3. What are some of the common learning difficulties that one should avoid while learning and applying TRIZ?

There are two primary difficulties in starting with TRIZ within an organization. The first is ego. The primary postulate within TRIZ is that there a limited number of inventive principles that we continuously reuse. This is not typically recognized within an industry or company due, in part, to the extensive use of acronyms and fancy words that make someone think that there problem is special and unique. It almost never is. One of the exercises I run with my clients or within a workshop is to force the attendees to describe their problem to a ten year old. The language is never the same and using these much simpler, more generic terms in a Google search will yield at least an order of magnitude more possible areas to consider.

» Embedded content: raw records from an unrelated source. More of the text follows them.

DFT results

adsorbed silver cluster of 2 atoms on the clean Ti-terminated TiN(111) surface, lowest-energy structure lying parallel to the surface by PBEsol (remark: the program warned about an electronic state; the slab's magnetism may be an artefact) => shortest intracluster Ag–Ag distance 3.00 Å, minimum distance to surface Ti atoms 2.64 Å, cluster net charge from Bader analysis -1.20 e, net spin magnetisation of the cluster by Hirshfeld partitioning 0.2 μB, E_adh, frozen free-cluster reference (positive = bound) 5.17 eV
W incorporated at one Si lattice site lying 4.2 Å under the mixed Ru/Si termination of CsCl-type RuSi(110) by RPBE on rescaled rev-vdW-DF2 geometries (remark: the same calculation in rev-vdW-DF2 missed its lab check on pure metals) => reaction energy ΔE for host + W(s) → W-substituted host + Si(s) 2.08 eV
gas-phase reaction Hf(MeCp)Cl3 → Hf(MeCp)Cl2 + Cl by a collision-limit estimate on PBE0-D3(BJ) (remark: not checked against measurements) => common logarithm of an upper bound on the high-pressure-limit rate constant in s⁻¹ at 200 °C -36.2, common logarithm of an upper bound on the high-pressure-limit rate constant in s⁻¹ at 300 °C -26.9, common logarithm of an upper bound on the high-pressure-limit rate constant in s⁻¹ at 400 °C -20.4
AlCl₂I* dissociation to AlClI* + Cl* on the Al₃Sc(111) surface exposing both Al and Sc by RPBE//rev-vdW-DF2 => reaction barrier measured from the adsorbed reactant 0.36 eV, transition-state level on the energy profile, with the gas-phase reactant as zero -0.83 eV
single Sn-for-Ti substitution 4.0 Å under the terminating Al plane of Al₃Ti(110), off-site relaxation of Sn by rev-vdW-DF2 (remark: this method missed its lab check on pure metals) => impurity formation energy E_form for Sn in place of Ti, relative to the elemental solids α-Sn and Ti 2.23 eV
substrate-free ZrO₂ film with a thickness of 8 cation layers, cut parallel to the (101) plane of the polar Pca21 crystal, bulk polarization along c, both surfaces with 1 HCl adsorbed apiece per 37 Å² cell, surface polarity assigned as cleaved by one-shot HSE06 on r²SCAN+rVV10 orbitals and geometries (remark: not checked against measurements; the film left that phase as it relaxed, and what it became depends on the search) => surface excess energy per unit area relative to the parent crystal and gaseous HCl at 0 K, averaged over both sides 0.578 J m⁻², energy above the monoclinic bulk (space group P21/c), with HCl referenced to the free molecule at 0 K 229.7 meV per cation, [E(slab + n HCl) − E(bare slab) − n E(HCl)]/n -2.781 eV
amorphous phase of Si₂N₂O, reaction Si-N + NH3 → Si-NH2 + H-N of one molecule with one Si-N bond, cleavage of one typical 1.69 Å bond between the attacked Si (bonded to 1 O, 3 N) and N (bonded to 3 Si, at 90° and 156° to the cleaved bond) by r²SCAN on r²SCAN+rVV10 geometries (remark: not checked against measurements; a learned potential made the glass) => energy of the pre-reaction complex relative to the gas-phase molecule and the bare glass 1.26 eV
the reaction Mo(C6H6)(CO)3* → Mo(C6H6)(CO)2* + CO* on Mo(110) precovered with 11.4 O per nm², 1.75 nm² cell by RPBE//rev-vdW-DF2 (remark: the layer rearranges into a higher form than its reference, and a lower one may exist; the layer has a lower arrangement that the search missed; the reactant is unbound in this method, so this means little) => reaction barrier measured from the adsorbed reactant 0.42 eV
α-quartz SiO₂, Pt atom occupying a Si lattice site by DD-RSH-CAM (remark: spin-orbit coupling matters here, and is left out; less sure for a partly filled d or f shell; the host's gap may be too wide) => (+1/0) CTL above the VBM 2.81 eV, (+1/0) CTL below the CBM 8.11 eV, (0/−1) CTL above the VBM 5.18 eV, (0/−1) CTL below the CBM 5.74 eV, (−1/−2) CTL above the VBM 7.43 eV, (−1/−2) CTL below the CBM 3.49 eV
a-InGaZnO₄ at a low density of 5.24 g/cm³, O atom (bonded to 2 In and 1 Zn; 2.82 Å from the defect) at interstitial H (charge +1; as a hydroxyl; nearest metals Ga at 2.5 Å, Zn at 2.7 Å, In at 2.9 Å, Ga at 3.0 Å and In at 3.0 Å) by HSE06 on r²SCAN geometries (remark: such values missed their lab check; a learned potential made the glass) => C_Q (e²qQ/h) of ¹⁷O 5.19 MHz
amorphous WO₃ with 4.1 OH/nm² (model of the native oxide on W), reaction O-H* + Ru(tmm)(CO)3 → O-Ru(CO)3(tmm·H)* (Ru(tmm)(CO)3 = tricarbonyl(trimethylenemethane)ruthenium) at a full inhibitor layer of acetic acid (bound by AcOH + OH* → C2H3O2* + H2O; 3.4 per nm²), less one molecule per cell,, slab cell with a surface area of 1.46 nm² by rev-vdW-DF2//r²SCAN+rVV10 (remark: not checked against measurements; from a constrained structure, not a true saddle; one patch of a glass that a learned potential made) => transition-state energy relative to the separated reactants 0.38 eV, E_a from the adsorbed state 1.03 eV, change in transition-state energy on inhibition, inhibited minus uninhibited, most favourable site on each surface 0.03 eV
cluster of 4 tantalum atoms on an octahedrally coordinated (1T) HfS₂ monolayer, most stable configuration found, no reaction with the surface by HSE06+D3(BJ)//r²SCAN+rVV10 (remark: the same calculation in r2SCAN+rVV10 missed its lab check; rests on an intact structure that is metastable against reacting with the surface; the program warned about an electronic state) => energy gain per atom on clustering of isolated adatoms (positive if clustering is favourable) 0.34 eV, cohesive energy per atom of the adsorbed cluster, including its bonding to the surface, vs. free atoms (positive = bound) 5.55 eV, fragmentation energy into adsorbed clusters of 2 and 2 atoms 3.41 eV
gas-phase reaction Hf(CH3CH2NCH3)4 + SiH3OH → Hf(CH3CH2NCH3)3(OSiH3) + CH3CH2NHCH3, second reactant: a molecular model of a lone silanol, in its smallest model; surface modeled: silica by ωB97M-V//ωB97X-D3(BJ) (remark: not checked against measurements) => Δ_rH(298 K) -103.1 kJ/mol, reaction Gibbs energy Δ_rG at 100 °C and 1 bar -106.5 kJ/mol, reaction Gibbs energy Δ_rG at 200 °C and 1 bar -107.1 kJ/mol, reaction Gibbs energy Δ_rG at 300 °C and 1 bar -107.4 kJ/mol, reaction Gibbs energy Δ_rG at 400 °C and 1 bar -107.6 kJ/mol
amorphous indium zinc oxide with an atomic In:Zn ratio of 1:2, O atom (bonded to 2 In and 2 Zn; 3.01 Å from the defect) at an O vacancy (charge +2; the missing O was bonded to 3 In and 2 Zn; nearest metals Zn at 2.2 Å, In at 2.4 Å, In at 2.4 Å, Zn at 2.4 Å and In at 2.6 Å) by r²SCAN (remark: such values missed their lab check; a learned potential made the glass) => C_Q (e²qQ/h) of ¹⁷O 1.60 MHz, asymmetry parameter η of the electric field gradient tensor 0.66
the gas-phase dissociation AsOCl2 → AsOCl + Cl by CCSD(T)//ωB97X-D3(BJ) (remark: not checked against measurements) => BDE(0 K) 1.14 eV
gaseous InCl3(OH2)⁻, doublet, in loosely held pieces, anion of: aquatrichloroindium by ωB97X-D3(BJ) => vibrational zero-point energy 0.737 eV, lowest harmonic vibrational wavenumber 24 cm-1, harmonic wavenumber of the highest-frequency mode 3832 cm-1
free pair of neutral strontium and antimony atoms, lowest electronic state identified by scalar-relativistic r²SCAN => energy of the second-lowest electron configuration found relative to the lowest at r = 0.3 Å 0.04 eV, energy of the second-lowest electron configuration found relative to the lowest at r = 0.35 Å 0.21 eV, energy of the second-lowest electron configuration found relative to the lowest at r = 0.4 Å 0.53 eV, energy of the second-lowest electron configuration found relative to the lowest at r = 0.45 Å 0.34 eV, energy of the second-lowest electron configuration found relative to the lowest at r = 0.5 Å 0.58 eV, energy of the second-lowest electron configuration found relative to the lowest at r = 0.6 Å 0.47 eV
amorphous In-Ga-Zn-O (In:Ga:Zn = 3:1:1), O atom (neighbours Zn at 1.95 Å (which has 4 O), Zn at 1.96 Å (4 O), Zn at 2.05 Å (4 O), In at 2.23 Å (6 O); 2.9 Å from the defect) at an O vacancy (charge +2; the missing O was bonded to 2 In and 2 Zn; nearest metals In at 2.0 Å, Zn at 2.3 Å, Zn at 2.3 Å, In at 3.0 Å and Zn at 3.4 Å) by r²SCAN ΔSCF (remark: not checked against measurements; a learned potential made the glass; includes a lasting rearrangement of the glass; without the cell's charged background, about 0.2 eV higher per unit of positive charge) => O 1s XPS binding energy shift vs. the mean over O atoms in the defect-free film 0.53 eV
gaseous TaHF3⁻, singlet, anion of: trifluorohydridotantalum by ωB97X-D3(BJ) => Ta partial atomic charge (Hirshfeld) 0.15 e, H partial atomic charge (Hirshfeld) -0.23 e, lowest Hirshfeld partial charge on any F atom -0.32 e, maximum Hirshfeld atomic charge q_max(F) -0.30 e
reaction [Ni(H₂O)₆]²⁺ + C₃H₄N₂ ⇌ [Ni(C₃H₄N₂)(H₂O)₅]²⁺ + H₂O in aqueous solution, ligand, in any protonation state: pyrazole by ωB97M-V/SMD//B3LYP-D4 with 12 explicit outer waters (remark: this method missed its lab check; the method's mean absolute error on like measurements is 1.8 log units) => log10 of the stability constant at 25 °C 5.8, standard reaction free energy ΔG° at 25 °C -32.9 kJ/mol
monoclinic HfO₂ (P2₁/c), H interstitial paired with the H interstitial, μ_tot(q = -1) = 1 μB, μ_tot(q = -2) = 0 μB, q = -1 in a metastable atomic configuration by DD-r²SCAN (remark: one charge is never the lowest (negative U); it has rearranged away from the named sites; the pair isn't bound at some charges) => (−1/−2) CTL above the VBM 3.32 eV, (−1/−2) CTL below the CBM 3.26 eV
an extra Mo atom in amorphous AlN, mean over cells' lowest sites by r²SCAN+rVV10 on r²SCAN geometries (remark: not checked against measurements; a learned potential made the glass) => (+4/+3) CTL above the VBM 0.15 eV, (+3/+2) CTL above the VBM 0.69 eV, (+2/+1) CTL above the VBM 0.98 eV, (+1/0) CTL above the VBM 1.59 eV
Pca2₁ Hf₀.₅Zr₀.₅O₂ with 12.5% Sm on cation sites, compensated by vacancies on 3.12% of O sites, stress-free, Hf₁₄Zr₁₄Sm₄O₆₂ SQS supercell, one configuration by HSE06 (remark: the polar phase is strongly distorted) => mean static dielectric constant at fixed strain 27.0, static dielectric tensor component ε_11 at fixed strain, with 1 along the long axis a 21.6, ε_22^S (static) 27.9, static relative permittivity ε_r along the polar c-axis at constant strain 31.6
Si_Ga-H complex near the a-HfO₂/a-InGa₃Zn₂O₈ interface, d_int = 3.0 Å (in a-InGa₃Zn₂O₈, from interface #1) by HSE06 (remark: one site in one model; shallow levels aren't counted) => stable charge state q for any E_F in the a-InGa₃Zn₂O₈ gap 2 e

Simulation summary

Within r2SCAN+rVV10, the CoAl (110)/rutile-structured IrO2 (110) interface (remark: this method failed its lab check) is found to have a work of separation W_sep of 3.05 J m-2, an adhesion energy W_ad (capped at twice the metal's surface energy) of 3.05 J m-2 and a contact angle of 82 °.
I4/mmm TiAl3(001) on P-1 Mg2V2O7(001) was studied in r2SCAN+rVV10 (remark: this method failed a lab check: work of separation), where its work of separation W_sep equals 1.77 J m-2.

Computed values

fluorinated m-HfO<sub>2</sub>(-111) (18.3 F/nm²) with adsorbed BH<sub>3</sub>, coverage 0.76 per nm², intact / r²SCAN+rVV10 (remark: the surface is metastable, as it has a lower form) / shortest bond length between an H atom of the adsorbate and an Hf atom of the surface 2.04 Å / shortest bond length between an B atom of the adsorbate and an F atom of the surface 1.57 Å / largest adsorption-induced change in B-H bond length 0.059 Å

{"compound": "GaAl2P2As", "space_group": "I-4m2", "method": "DFT-r2SCAN", "hole mass (harmonic mean over directions) [m_e]": 0.283}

Simulation summary

According to r²SCAN, Cd$_5$SSe$_4$ [Cm] has a lattice parameter a of 14.28 Å, a lattice parameter b of 4.305 Å and a unit cell dimension c of 10.54 Å.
Calculated properties

Compound & Symmetry & Method & V/N [Å³ per atom] & experimental value \\
\hline
CdSbSe2Cl & C2/m & r2SCAN+rVV10 & 26.2 & - \\
VMg3O4 & P2/c & r2SCAN+U & 9.5 & - \\
BiY3S6 & P21/m & r²SCAN & 22.5 & - \\
Y8CN3 & R-3m & rev-vdW-DF2 & 21.0 & - \\
Cu3SiO4 & I-42m & r2SCAN+U & 11.1 & - \\
half-Heusler SnAuSc & - & r2SCAN+rVV10 & 22.2 & volume = 22.04 Å³/atom (diffraction) \\
Sr2ZnGeSi2 & Pmm2 & r2SCAN+rVV10 & 23.3 & - \\
TbNiIn2 & Cmcm & r2SCAN+rVV10 & 20.3 & - \\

The second barrier is not being willing to take the time to sufficiently define what the problem is that we are attempting to solve. It is always amazing to me, as an outsider working with a client (and I am told the team has been working on some problem for a long time), and using any one of a number of TRIZ problem definition tools, that these groups, when separated, come back with very different definitions of the problem. The good or bad functions are not seen the same, the number of contradiction is not the same, etc. They have spent a huge amount of time trying to solve the wrong problem. Though this is one of TRIZ’s greatest strengths, it is also a very time consuming step. There are many organizations I have worked with that simply can’t or won’t take this time and TRIZ implementation is a failure. As frustrating as this is, I have learned to accept this fact and it is one shared by many other TRIZ professionals that I know.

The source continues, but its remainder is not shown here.